Samuel Beutler, Switzerland/Canada
Eight years ago, while my passion for writing first began to grow, my friend Daniel recommended the award-winning books of John Steinbeck. Delving into “East of Eden” my passion was simultaneously reinforced and weakened. Reinforced, because Steinbeck’s work was otherworldly, capturing people unlike anything I’d read – yet weakened, because I doubted I could ever write with such clarity.
Yet when first released, the book received mixed reviews; one-dimensional characters, unbelievable drama, and over-poetic dialogue that frustrated many. Though falling short of greatness in some ways, it was ultimately a book written with excellence.
Some years later Steinbeck began rewriting the King Arthur legends with new perspectives and more human qualities, to be his magnum opus. He never finished it.

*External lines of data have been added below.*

First-principles data

YScO3 (P63/mmc), (10-11) surface, ending in half a plane of Y over 2 O / DFT-r2SCAN / empty surface states below conduction bottom 0.49 eV / tensile surface stress averaged over directions 0.7 N/m
PdBi3O7 (C222_1) / DFT-r2SCAN / states at Fermi level with spin-orbit coupling 0.41 per eV per atom
(10-1)-oriented Ni3SnP4O16 surface (Pm), terminated by half a layer of O over NiO, from the bulk band edges / DFT-r2SCAN / electron affinity 7.0 eV
Y3Mg2TiS8 (R-3m), (10-11) surface, ending in half a plane of Y over Mg, from the bulk band edges / DFT-HSE06 / ionization energy 5.0 eV
tetragonal WCaO4, lithium substitutional on calcium / r²SCAN with HSE06 band edges (remark: further charges may be stable) / zero phonon line (electron capture at charge 0) 4.77 eV / relaxation energy (electron capture at charge 0) 0.97 eV / mean phonon energy (electron capture at charge 0) 65 meV / lower bound on the Huang Rhys factor (electron capture at charge 0) 14.9 / classical barrier to nonradiative capture (electron capture at charge 0) 3.70 eV / emission peak if radiative (electron capture at charge 0) 3.80 eV
YAgSnS3 (Pnma), S vacancy, site 4c at 0.39 0.25 0.05 / r²SCAN with HSE06 band edges (remark: further charges may be stable) / transition level above valence band (+2/0) 1.09 eV / transition level below conduction band (+2/0) 0.72 eV
Ag3BO3 (R-3c), oxygen vacancy / DD-RSH-CAM (remark: further charges may be stable) / transition level above valence band (+2/+1) 1.61 eV / transition level below conduction band (+2/+1) 1.32 eV / transition level above valence band (+1/0) 1.76 eV / transition level below conduction band (+1/0) 1.17 eV
epsilon-Cu3Sn (Pmmn), dilute Pt solute / DFT-r2SCAN (remark: it replaces Cu) / heat of solution at saturation 0.49 eV / change of volume 3.9 Å³ per solute atom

During those years working on “Arthur” he sought perfection. He travelled to England, studied medieval history, even forged his own axe, plagued with the same self-doubt I had when first reading his best work.
Ultimately only 1/10th of the original planned material was ever written. Published in 1976, eight years after his death, the book holds a few chapters he obsessed over, a few messy ones, and a final section of letters to both his editor and an Arthurian scholar, where he wrote of perfecting the beginning before writing the rest.
“East of Eden” reached greatness despite flaws. Could “Arthur” have been perfect? Perhaps. But Steinbeck never finished it, and who knows what could have been.
Perfectionism is the path of unfulfillment; unfinished drafts or paintings, broken promises, wounded relationships. Excellence leads to a flawed, sometimes messy life – but at least a finished one.
Don’t wait until everything is right before trying. In craftsmanship as well as life Christ calls us to excellence, never to perfectionism. Therefore strive for excellence, and who knows, you may create something great along the way.